The US had several awesome German WWII Jet designs and failed to use or take anything from them but the engines and happened to come upon what the Germans were getting 45 years later but they did it tthemselves and better, nonetheless.
...but they tried, they didn't just shy away from German technology out of fear. Also WWII is no way similar to the war humanity faces in Mass Effect.
To build on that analogy, we tested the sh*t out of captured German and Japanese designs, even as the war was being fought (in '42 we captured an almost completely intact Zeke that had crashed in the Aleutian Islands -- this led directly to the development of the F6F Hellcat). The post-war bounties of captured equipment and personnel provided reams of insight into how the German and Japanese military-industrial complex worked, and hinted at the possibilities that their designs could have achieved given time and resources. However, aside from working models of jet engines that were of questionable
reliability at best, most of the advanced stuff was limited to theoreticals and blueprints, and the working prototypes weren't really that much more advanced than what the U.S. and Britain were working on at the time (it was a Brit, Frank Whittle, who invented the jet turbine, back in '27). The one truly revolutionary idea that we got from the Germans was the idea of the swept-wing airfoil and its effects on high-speed airframes.
In the Mass Effect universe, humans got their leg-up on Prothean technology, which we learn was based on Reaper technology, as was that of every species that came before.
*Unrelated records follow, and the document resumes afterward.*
Relaxed structures: P-3m1 La2O2S(01-11) on P4/nmm LaSF(001)

2 cells of La2O2S(01-11) on 4 of LaSF(001), with [2-1-10] along [100]; the film is strained by +4.0% and −0.1% in the plane and −0.9% along its normal. The learned potential PET-MAD placed the film on the substrate, for up to three pairs of terminations. DFT then relaxed up to 6 Å on each side of the interface, with the rest of the substrate held and the rest of the film rigid, and the same atoms of each slab alone.

The interface (24 F, 48 La, 24 O and 36 S atoms), relaxed in r2SCAN+rVV10:
132
Lattice="4.0386 0 0 0 16.1543 0 0 0 51.2" pbc="T T F"
S 2.022 0.001 6.843
S 2.022 4.04 6.843
S 2.022 8.078 6.843
S 2.022 12.117 6.843
La 0.004 2.014 7.739
La 0.004 6.053 7.739
La 0.004 10.092 7.739
La 0.004 14.13 7.739
F 2.022 2.016 9.354
F 0.006 4.034 9.356
F 2.022 6.054 9.354
F 0.006 8.072 9.356
F 2.022 10.093 9.354
F 0.006 12.111 9.356
F 2.022 14.131 9.354
F 0.006 16.15 9.356
La 2.022 -0.002 10.96
La 2.022 4.037 10.96
La 2.022 8.076 10.96
La 2.022 12.114 10.96
S 0 2.019 11.784
S 0 6.058 11.784
S 0 10.097 11.784
S 0 14.135 11.784
S 2.019 0 13.889
S 2.019 4.039 13.889
S 2.019 8.077 13.889
S 2.019 12.116 13.889
La 0 2.019 14.711
La 0 6.058 14.711
La 0 10.097 14.711
La 0 14.135 14.711
F 0 0 16.303
F 2.019 2.019 16.303
F 0 4.039 16.303
F 2.019 6.058 16.303
F 0 8.077 16.303
F 2.019 10.097 16.303
F 0 12.116 16.303
F 2.019 14.135 16.303
La 2.019 0 17.894
La 2.019 4.039 17.894
La 2.019 8.077 17.894
La 2.019 12.116 17.894
S 0 2.019 18.716
S 0 6.058 18.716
S 0 10.097 18.716
S 0 14.135 18.716
S 2.019 0 20.822
S 2.019 4.039 20.822
S 2.019 8.077 20.822
S 2.019 12.116 20.822
La 4.03 2.012 21.632
La 0.009 10.089 21.632
La 0.052 6.068 21.658
La 3.986 14.145 21.658
F 0.04 3.97 23.229
F 2.133 6.049 23.18
F 3.999 12.047 23.23
F 1.907 14.126 23.18
F 3.967 0.078 23.254
F 1.994 2.035 23.308
F 0.071 8.155 23.254
F 2.046 10.112 23.309
La 2.119 4.044 24.794
La 1.92 12.121 24.795
La 1.823 0.011 24.906
La 2.216 8.088 24.906
S 0.188 6.018 25.417
S 3.851 14.095 25.417
S 3.964 2.083 25.835
S 0.076 10.16 25.837
O 2.471 7.866 27.276
O 1.567 15.944 27.275
S 2.623 4.464 28.193
La 0.587 6.714 28.161
S 1.415 12.542 28.193
La 3.45 14.792 28.161
La 1.329 1.889 28.453
La 2.707 9.965 28.453
O 3.373 0.821 29.244
O 0.664 8.898 29.244
O 0.856 6.194 30.514
O 3.181 14.272 30.514
La 2.899 5.064 31.188
La 1.137 13.141 31.188
S 1.063 2.678 31.359
S 2.973 10.755 31.359
La 3.162 0.317 31.594
La 0.876 8.394 31.594
O 2.912 7.263 32.312
O 1.126 15.34 32.311
O 3.026 4.567 33.557
O 1.007 12.644 33.557
La 1.008 3.431 34.295
La 3.027 11.508 34.295
S 3.027 1.048 34.473
S 1.008 9.125 34.473
La 3.032 6.737 34.654
La 1.012 14.814 34.654
O 1.011 5.602 35.396
O 3.03 13.679 35.396
O 1.007 2.925 36.656
O 3.026 11.002 36.656
La 3.027 1.789 37.394
La 1.008 9.866 37.394
S 3.027 7.483 37.571
S 1.008 15.56 37.571
La 1.012 5.095 37.752
La 3.032 13.172 37.752
O 3.03 3.96 38.495
O 1.011 12.037 38.495
O 3.026 1.283 39.754
O 1.007 9.36 39.754
La 1.006 0.163 40.439
La 3.025 8.24 40.439
S 1.005 5.857 40.644
S 3.025 13.934 40.644
La 3.028 3.485 40.871
La 1.009 11.562 40.871
O 1.009 2.346 41.573
O 3.029 10.423 41.573
O 3.028 7.697 42.726
O 1.009 15.774 42.726
La 1.006 6.64 43.465
La 3.025 14.717 43.465
S 3.026 4.297 43.799
S 1.007 12.374 43.799
La 1.008 1.811 43.878
La 3.027 9.888 43.878
O 3.028 0.721 44.382
O 1.009 8.798 44.382

The strained slab of P-3m1 La2O2S(01-11) alone (24 La, 24 O and 12 S atoms), relaxed in r2SCAN+rVV10:
60
Lattice="4.0386 0 0 0 16.1543 0 0 0 30.24" pbc="T T F"
O 3.03 7.869 6.74
O 1.011 15.946 6.74
La 1.01 6.784 7.248
La 3.03 14.861 7.248
S 3.03 4.295 7.32
S 1.01 12.372 7.32
La 1.011 1.965 7.659
La 3.029 10.042 7.659
O 3.03 0.907 8.393
O 1.01 8.984 8.393
O 1.01 6.23 9.554
O 3.03 14.307 9.554
La 3.029 5.094 10.258
La 1.01 13.171 10.258
S 1.01 2.72 10.486
S 3.029 10.796 10.486
La 3.03 0.35 10.695
La 1.01 8.427 10.695
O 3.03 7.292 11.394
O 1.011 15.369 11.394
O 3.027 4.618 12.651
O 1.008 12.695 12.651
La 1.009 3.482 13.389
La 3.028 11.559 13.389
S 3.028 1.099 13.566
S 1.009 9.176 13.566
La 3.033 6.788 13.747
La 1.013 14.865 13.747
O 1.012 5.653 14.49
O 3.031 13.73 14.49
O 1.008 2.976 15.749
O 3.027 11.053 15.749
La 3.028 1.84 16.487
La 1.009 9.918 16.487
S 3.028 7.535 16.665
S 1.009 15.612 16.665
La 1.013 5.146 16.846
La 3.033 13.224 16.846
O 3.031 4.011 17.588
O 1.012 12.088 17.588
O 3.027 1.335 18.847
O 1.008 9.412 18.847
La 1.007 0.214 19.533
La 3.026 8.292 19.533
S 1.006 5.909 19.738
S 3.026 13.986 19.738
La 3.029 3.536 19.965
La 1.01 11.613 19.965
O 1.01 2.397 20.667
O 3.03 10.475 20.667
O 3.03 7.748 21.82
O 1.01 15.825 21.82
La 1.007 6.691 22.558
La 3.026 14.769 22.558
S 3.027 4.349 22.893
S 1.008 12.426 22.893
La 1.009 1.862 22.971
La 3.029 9.939 22.971
O 3.029 0.772 23.475
O 1.01 8.85 23.475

But the Protheans had their own take on mass effect fields and the use of element zero; humanity took that angle and went their own way, eventually co-operating with the turians to develop something that might never have existed before, which resulted in the Normandy. For this analogy to post-WWII research to fit, it would have been like the U.S. learning from the British after the British had learned from the Germans, which was not the case.
We also know that Reaper technology has failsafes, in-built by the Reapers themselves: indoctrination. With the exception of the dissection of Sovereign's corpse, every in-universe case of anyone attempting to work with Reaper technology has resulted in mass huskification and disaster. Since the Collectors are just as much Reaper agents as Saren ever was, and given that the Reapers had in fact made the Collectors thus, it stands to reason -- even to a senile hanar -- that the base was just swimming in Indoctrination juice. We've seen firsthand what Indoctrination does; leaving the base intact -- or worse, giving it to Cerberus -- is tantamount to giving it back to the Reapers, so that they can use it as a staging area for an underground "softening up" campaign to prepare the galaxy for their impending attack.
Not unlike what the Yuuzhan Vong did to the Star Wars galaxy.